Leaving aside flash media’s generally lower capacity per drive, which necessitates the use of larger arrays, SSDs are 7x to 8x more expensive than equivalent spinning disks.
Although this does not rule out RAID 1 or RAID 10 for flash-based arrays, it will limit it to applications with little tolerance for data loss, and a need for short restore times.
“RAID 1 provides the best performance if you’re using it locally – you only have two writes, or three if you’re running three mirrors,” says Burgener. “It provides the least impact in recovery mode, as you only have to read from one device and don’t have to perform any computation to ‘reconstruct’ the data. But it’s the most expensive.”
Those high costs prompted researchers to develop RAID 4, 5 and 6. The technologies are now mature because storage system suppliers cut their teeth when spinning disks were smaller and costlier than they are today. Much of that work translates well to the flash storage world.
“This high cost of redundancy is one of the reasons RAID levels like RAID 4, 5 or 6 or erasure coding approaches were developed,” says Burgener. “They offer a much lower capacity overhead, but they tend to have more of an impact in recovery mode, as data must be read from multiple devices and computation must be performed on that data using one or more parity stripes.”
However, these disadvantages are overcome, to an extent, by flash storage’s higher performance, especially in reads. The downside remains that a significant percentage of expensive flash storage is set aside for the parity data. In a RAID 6 system, with a standard layout of 4+2 (4 data bits and 2 parity bits), the overhead is one-third of the storage.
For mainstream systems, and where data storage needs are relatively modest – up to around 20TB – RAID 6 is likely to suffice. Most IT architects calculate that the greater resilience of RAID 6 is worth the cost increase or capacity penalty over RAID 5. RAID 10 is also an option, typically for the most latency-sensitive applications and for high availability.
Even so, suppliers are developing new forms of data protection that are better suited to flash-based storage, by cutting the capacity overhead. These systems also exploit the smaller average drive size for flash, to distribute parity data across more volumes.
Vendors of all-flash arrays have largely offered RAID 6 to date, but a number of companies have challenged this with new technologies.
Kaminario, for example, uses a 22+2 format for its all-flash arrays. This cuts the overhead, but only works with arrays with 24 or more drives.
VAST Data combines Intel Optane SSDs and QLC SSDs and uses a very economical 150+4 design, which works out at an overhead of around 2%. But the minimum system capacity is 1PB.
Adoption of erasure coding has been driven by the large cloud platforms, but it is becoming more common in hybrid and on-premise object storage. Erasure coding is likely to be more common, not least because it gives enterprises more control over the level of protection they want, as well as physical redundancy.
The downside of erasure coding has largely been performance, although with all-flash storage performance, that gap has narrowed.
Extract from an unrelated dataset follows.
Properties predicted by machine learning for possibly hypothetical materials (not simulated directly):

silver uranium chloride AgUCl$_6$ in No. 12 | ML-r2SCAN+rVV10 | electron band mass 7.6 mₑ
monolayer phosphorene on 1T-TaSe2 | ML-r2SCAN+rVV10 with HSE06 band edges (remark: this method failed a lab check) | Schottky barrier height for electrons 1.11 eV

# Neural-network predictions for possibly hypothetical materials

ML-r2SCAN gives the (11-22) surface of TaC2 [P6/mmm] a surface energy of 1.50 J/m2. ML-r2SCAN+U and HSE06 predicts that rhombohedral NiMoF₆ [R-3, No. 148] has a static permittivity of 5.43. ML-r2SCAN predicts that amorphous Sc62Sr23W15 oxide (remark: a learned potential made the glass) has a static dielectric constant of 17.0. ML-r2SCAN predicts that tetragonal NiAlCrO₄ [P4₁22, No. 91] (at 300 K) has an isotopically pure lattice thermal conductivity of 41 W/(m K). ML-r2SCAN predicts that PdCu₃ on ZnS(110) has an interface energy of 1.11 J/m². ML-r2SCAN gives the (100) surface of ThU3N6 [P21/m] a surface energy of 1.38 J/m2. ML-r2SCAN+rVV10 predicts that Pa-3 MgSe₂(110) grown on R-3c Al₂O₃(11-23), lattice match 2 (remark: this method failed a lab check) has a work of separation of 1.31 J/m². ML-r2SCAN predicts that a neutral Hf vacancy (V_Hf) in rhombohedral HfZr₃Al₈ [R3m, No. 160] (Hf-rich) has a defect formation energy of 2.95 eV. ML-r2SCAN+rVV10 gives orthorhombic AgIr [Pmmn, No. 59] an estimated band gap of 0.00 eV. ML-r2SCAN predicts that rhombohedral CdAl₂S₄ [R32, No. 155] has an electronic permittivity by r2SCAN of 4.50. ML-HSE06 gives vanadium replacing Ti in monoclinic TiGe₂O₆ [C2/c, No. 15] (remark: further charges may be stable) a transition level above valence band (0/-1) of 3.34 eV. ML-r2SCAN+rVV10 with HSE06 band edges predicts that I4/mmm WSi₂(001) on Fm-3m Cs₂ZrCl₆(111) (remark: this method failed a lab check) has an electron barrier of 1.39 eV.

Flash systems do, however, have some key technical differences that affect the design of RAID schemes.
Flash storage deteriorates the more it is used, and that is more the case with writes than reads. Newer but cheaper flash media, such as quad-level cell (QLC), has a shorter write life than previous generations of NAND flash. But enterprise applications can be write-intensive, so hardware designers have to create techniques to minimise the writes and extend the system’s working life.
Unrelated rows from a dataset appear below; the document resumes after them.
# Predictions of a model fitted to DFT for real and hypothetical materials (not calculations)

| Compound | Space group | Method | Static permittivity |
|---|---|---|---|
| Zn3CrN4 | Pmn21 | ML-r2SCAN meta-GGA | 16.7 |
| Be2Mg2(CN2)N2 | R-3m | ML-HSE06 hybrid DFT | 9.1 |
| hexagonal Al2Ba3CaO9 | P63/mmc, no. 194 | ML-PBEsol+U | 17.5 |
| tetragonal La2O5PtSr | P4/mbm, no. 127 | ML-r2SCAN meta-GGA | 31.5 |
| tetragonal Ca3Mn2O7 | - | ML-r²SCAN+U and PBEsol+U | 34.4 |
| orthorhombic ClO3SrV | Pnma, no. 62 | ML-r2SCAN meta-GGA | 13.4 |
| tetragonal Al2O6Sr3 | I4/mmm, no. 139 | ML-PBEsol+U | 13.2 |
| rhombohedral BeLiN | R3m, no. 160 | ML-r2SCAN meta-GGA | 9.4 |
| tetragonal CaS4Zn3 | I-42m, no. 121 | ML-r²SCAN+rVV10 and HSE06 | 8.4 |
| BrGa3Ge3Na4O12 sodalite | - | ML-r2SCAN meta-GGA | 5.25 |
| orthorhombic Br6CaCl12Cs12Sn2 | P212121, no. 19 | ML-r²SCAN and r²SCAN+rVV10 | 7.7 |
| orthorhombic BeI2 | Ibam, no. 72 | ML-r²SCAN and r²SCAN+rVV10 | 4.58 |
| monoclinic Ba2P3Pa | C2/m, no. 12 | ML-r2SCAN meta-GGA | 35.1 |
| trigonal IrNaSe2 | P-3m1, no. 164 | ML-r²SCAN and r²SCAN+rVV10 | 12.7 |
| monoclinic BeCaLaO6Sb | Pc, no. 7 | ML-r2SCAN meta-GGA | 17.8 |
| monoclinic NaO8S2Y | C2/m, no. 12 | ML-r2SCAN meta-GGA | 7.5 |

This is not something that happens with spinning disk, so IT departments cannot simply “lift and shift” workloads from conventional to flash arrays and expect the same levels of protection.
“When designing data protection algorithms for flash-based data, you have some new inputs – much lower latency and higher throughput, but much lower endurance,” says Burgener. “So schemes that minimise writes are more interesting.”